It runs numbered SQL files on top of your existing database. In a table
named ``schema_version``, it remembers what migration number your database
is currently on. If the table does not exist, it considers the database
to be at migration 0 and creates the table.
By default, migrations live in the ``migrations/`` directory. Run schematic
like this::
schematic migrations/
# or, when using the vendor library:
./vendor/src/schematic/schematic migrations/
Schematic vs. syncdb
--------------------
To create a DB from scratch, Django users run ``./manage.py syncdb``. It
analyzes the models and generates SQL accordingly.

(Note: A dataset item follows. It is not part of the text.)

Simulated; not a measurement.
{"formula": "Cu2ZnSi0.75Sn0.25S4", "space_group": "Pmn2_1", "property": "random alloy", "of": {"alloy": "Cu2ZnSi1-xSnxS4", "x": 0.25}, "method": {"name": "r²SCAN on a special quasirandom cell of 128 atoms, at 0 K and without the entropy of mixing; the gap is HSE06's without spin–orbit coupling, self-consistent on one k-point, plus what a dense mesh adds in the end members, and with degenerate band edges averaged", "program": "The DFT code, and icet 4.0 for the arrangement", "known_error": "In our tests on 80 compounds of Cu or Ag, HSE06 missed the measured gap by 0.35 eV on average, and was usually too narrow."}, "notes": ["A point with no name holds a band edge of an end member, and in the alloy may lie on a valley's slope.", "In our tests two codes' mixing energies differed by up to 1.3 meV per atom, which here would be 0.06 eV in the interaction parameter.", "The cell holds only 4 Sn atoms, so it is a rough stand-in for a random alloy, above all for the bowing.", "The distances are means over each shared site's 4 nearest atoms.", "The formation energy is relative to fcc Cu, hcp Zn, diamond Si, grey Sn and orthorhombic S₈.", "Coordinates of k are in the reciprocal axes of the conventional cell."], "structure": {"cell": {"a": 7.387, "b": 6.462, "c": 6.162}, "sites": [["Cu", "4b", 0.2487, 0.1708, 0], ["Zn", "2a", 0, 0.345, 0.4917], [{"Si": 0.75, "Sn": 0.25}, "2a", 0, 0.6683, 0.9908], ["S", "2a", 0, 0.3457, 0.8719], ["S", "2a", 0, 0.6781, 0.3507], ["S", "4b", 0.2421, 0.8363, 0.8692]], "relaxed_in": "r²SCAN", "starting_structure": "one between the relaxed Cu2ZnSiS4 and Cu2ZnSnS4, both begun in the structure of Cu2ZnSiS4, which is a measured one from the Crystallography Open Database"}, "values": {"band_gap_eV": 2.07, "band_gap_with_spin_orbit_eV": 2.07, "gap_type": "direct", "valence_top_at": "Γ", "conduction_bottom_at": "Γ", "gaps_to_the_conduction_edge_at_other_points_eV": {"near k = (0, 0, 0.4)": 2.41}, "bowing_at_this_x_eV": 1.26, "end_members_gaps_in_this_structure_eV": {"Cu2ZnSiS4": 2.67, "Cu2ZnSnS4": 1.22}, "mixing_energy_meV_per_atom": 5.8, "interaction_parameter_eV_per_shared_site": 0.248, "formation_energy_eV_per_atom": -0.644, "density_g_per_cm3": 4.19, "volume_Å3_per_atom": 18.39, "volume_above_vegards_law_percent": 0.0, "mean_nearest_neighbour_distances_Å": {"Si–S": 2.15, "Sn–S": 2.41}}, "ground_state": {"method": "r²SCAN", "program": "dft", "energy_above_hull_meV_per_atom": 10}, "notes_on_the_results": {"notes": ["Among measured and predicted phases the hull is of Cu2ZnSiS4 (Pc), Cu3SnS4 (I-42m), ZnS (F-43m) and SnS (Pnma), and lies 4 meV per atom below the end members in this structure, from which the mixing energy is taken.", "The structure is the supercell's average, in Cu2ZnSiS4's symmetry, and the atoms lie up to 0.23 Å from its sites. A learned potential took the relaxation's first steps, and DFT finished it."]}, "run_times": {"this_property": ["r²SCAN single point, 2 runs (16 atoms): 17 s (150 k-points) and 30 s (36 k-points, spin-polarised) on 4 vCPUs (AMD EPYC).", "r²SCAN relaxation (16 atoms, 36 k-points, 4 steps): 11 s on 4 vCPUs (AMD EPYC).", "r²SCAN single point with band energies (16 atoms, 36 k-points, bands at 72 k-points): 8 s on 16 vCPUs (AMD EPYC).", "r²SCAN single point with band energies (16 atoms, 36 k-points, bands at 4 k-points): 16 s on 4 vCPUs (AMD EPYC).", "The learned potential PET-MAD, first guess at the structure, which DFT may not use (16 atoms): 13 s on 4 vCPUs (AMD EPYC).", "r²SCAN single point, 9 runs (16 atoms): from 14 s (36 k-points, light settings) to 32 s (64 k-points) on 4 vCPUs (AMD EPYC), summing to 3.6 min.", "r²SCAN relaxation, 2 runs: 22 s (16 atoms, 72 k-points, 5 steps) and 1.8 min (128 atoms, 2×2×2 k-mesh, 4 steps) on 16 vCPUs.", "r²SCAN relaxation, 2 runs (16 atoms): 17 s (36 k-points, 2 steps) and 19 s (24 k-points, 5 steps) on 4 vCPUs (AMD EPYC).", "r²SCAN single point with band energies, 2 runs: 24 s (16 atoms, 72 k-points, bands at 95 k-points) and 44 s (128 atoms, 1 k-point, bands at 2 k-points) on 16 vCPUs (Intel Xeon).", "r²SCAN single point with band energies, 3 runs (16 atoms): from 11 s (8 k-points, bands at 2 k-points) to 19 s (72 k-points, bands at 4 k-points) on 4 vCPUs (AMD EPYC), summing to 42 s.", "The learned potential PET-MAD, relaxations of the shaken end members, with the choice of their supercell (128 atoms): 70 s on 4 vCPUs (AMD EPYC).", "HSE06 single point with band energies, 4 runs (16 atoms, bands at 2 k-points): from 28 s (8 k-points) to 39 s (54 k-points) on 16 vCPUs (AMD EPYC), summing to 2.2 min.", "icet and the learned potential PET-MAD, search for a special quasirandom structure, and its relaxation to start DFT from (128 atoms): 57 s on 4 vCPUs (AMD EPYC).", "r²SCAN+SOC single point with band energies, 2 runs (16 atoms, 8 k-points, bands at 2 k-points): 30 to 37 s each on 4 vCPUs (AMD EPYC).", "HSE06 single point with unfolded bands (128 atoms, 1 k-point, bands at 2 k-points): 33 min on 32 vCPUs (AMD EPYC).", "Together these used 20 vCPU-hours.", "Its runs, timed or not, include those on its pure end members."]}}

Unfortunately, as the schema evolves, the output of *syncdb* will conflict
with the *schematic* migrations you might have added to evolve older DBs.
To circumvent this, consider the following:
When done creating the first set of models, capture their syncdb-created SQL
output as a baseline migration (number 1)::
# edit some models in apps/foo/models.py
./manage.py sqlall foo > migrations/01-base.sql
Then, as the schema evolves, add incremental migrations as ``02-...sql``, etc.
When setting up a copy of the codebase from scratch in the future, forgo
*syncdb* altogether and after setting your empty database's credentials
correctly in ``settings_local.py``, just run ``schematic migrations/``. It will
run your base migration, followed by incremental updates, and result in a
database that's up to date with your latest existing databases.